Title: The Paternal Urban Base
Author: Joe McKibben
Year: 2018
Abstract: The Paternal Urban Base is a childcare centre aimed at fathers that focuses on play and risk, providing a platform for men to take on primary care roles in a drive for a more gender equal society.
Patriarchal views of maternal and paternal relations have historically hindered men from taking on more active childcare roles. Combined with the loss of Working Men’s Clubs as bastions of family life, there is a notable absence of neighbourhood assembly.

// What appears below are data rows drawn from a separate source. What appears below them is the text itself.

First-principles data

| crystal | symmetry | functional | result | experiment |
|---|---|---|---|---|
| Pd5InAs | P4/mmm | DFT-r2SCAN | phonon-limited in-plane resistivity ρab at 300 K 15.28 uOhm cm; phonon-induced electrical resistivity in the c direction at 300 K 9.982 uOhm cm; λe-ph 0.115; electron mean free path at 300 K 28.21 nm | - |
| Ni6NbSi | P-6m2, No. 187 | SevenNet-l3i5 (machine-learned potential) | V/N 11.6 A^3/atom | - |
| rhombohedral cadmium metastannate | - | DFT-PBEsol | K0 145 GPa | CdSnO3 (phase not stated): bulk modulus = 185 GPa |
| ZrMoCN | P-6 | BEEF-vdW | electronic density of states near the Fermi level (within about 0.4 eV) 0.470 states/eV per atom | - |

Simulation summary

| formula | space group | case | theory | result |
|---|---|---|---|---|
| hollandite Ir$_4$KO$_8$ | I4/m | - | DFT (PBEsol) | net magnetic moment 0.00 μB/atom |
| MgNb2O4 | Pmma | - | r2SCAN+rVV10 | formation energy -2.78 eV/atom |
| SiPF$_7$ | P2$_1$3 | (110) surface | r2SCAN+rVV10 | surface energy 0.12 J/m2 |
| TaNbRe | I4mm | - | phonons alone in PBEsol, at 300 K, with spin-orbit coupling | phonon-limited resistivity at 300 K, with spin-orbit coupling 4.63 μΩ cm; mean free path of electrons at 300 K, with spin-orbit coupling 24.8 nm |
{"formula": "(100)-oriented Si0.5Ge0.5 (2×1 surface reconstruction, termination of 1 H/dimer atom)", "case": "recoil ejection of GeH from the surface, kick along the outward normal to the group GeH as a whole, which has 1 Ge-Ge and 2 Ge-Si bonds to the surface and whose Ge lies 1.46 Å below the highest atom, 1.22 nm² cell at 0 K, one trajectory after a recoil of 9.53 eV", "xc": "r²SCAN molecular dynamics", "upward displacement of the GeH after 112.58 fs [angstrom]": 3.51, "upward displacement of the GeH after 140.42 fs [angstrom]": 4.01, "upward displacement of the GeH after 174.02 fs [angstrom]": 4.51}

Simulation summary

| compound | system | functional | remark | ¹⁷O quadrupolar coupling constant C_Q [MHz] |
|---|---|---|---|---|
| low-density non-crystalline InGaZnO4 (mass density 5.53 g/cm³) | O atom (bonded to 2 Ga and 1 Zn at 1.89 to 1.97 Å), undefected host, quenched structure no. 7 | HSE06 on r2SCAN geometries | such values missed their lab check; a learned potential made the glass | 5.25 |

The P.U.B is located in the Burngreave ward which possesses the highest frequency of dependent children, self-employed workers, and the lowest average life expectancy in Sheffield. The site occupies a former sandstone quarry that sits in a prominent position between the local community and the city. The societal and immediate context in turn generated a design brief to nurture symbiotic relationships to create a meaningful culture of caring.
The proposition combined a nursery school to support and nurture child development, startup offices that support self-employed workers who are under the most pressure to neglect child care responsibilities, and a community centre that responds to the loss of assembly. The three programs revolve around a learning landscape that carves and reveals the quarry stone beneath in areas of collectivity and leisure.

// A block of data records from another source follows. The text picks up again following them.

Task: estimate the rev-vdW-DF2 result for the loss of one Cl atom from adsorbed MoOCl2 to the Mo(110) surface, leaving MoOCl* and Cl* (remark: this method missed its lab check).
Answer: forward activation barrier from the adsorbed reactant 0.12 eV

Task: estimate the RPBE//rev-vdW-DF2 result for the elementary step RuCl(CO)2* + * → RuCl(CO)* + CO* on Ru(0001).
Answer: forward activation barrier from the adsorbed reactant 0.14 eV

Q: What does rev-vdW-DF2 give for ring opening of adsorbed cyclo[C(CH2CH3)(O)CHCHCHCH] to CH3CH2C(O)CHCHCHCH* on Rh(111) (remark: this method missed its lab check)?
A: The forward activation barrier from the adsorbed reactant is 0.63 eV.

Task: estimate the r²SCAN+rVV10//rev-vdW-DF2 result for the elementary step *SiIOCH(CH2N(CH3)2)(CH3) → *SiOCH(CH2N(CH3)2)(CH3) + *I over NiSi2(111) (Si-terminated) (remark: the same calculation in rev-vdW-DF2 missed its lab check; close to its periodic image, so may depend on the cell's size).
Answer: forward activation barrier from the adsorbed reactant 0.04 eV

The landscape translated the educational theory of scaffolding into an architectural language that encourages children to thrive within a ‘comfortable struggle’, intrinsically motivating parents and children to play through active climbing. Play and risk are therefore at the heart of the exchanges of enterprise and education where the cycles of child development are celebrated and the thresholds between carers and workers blurred.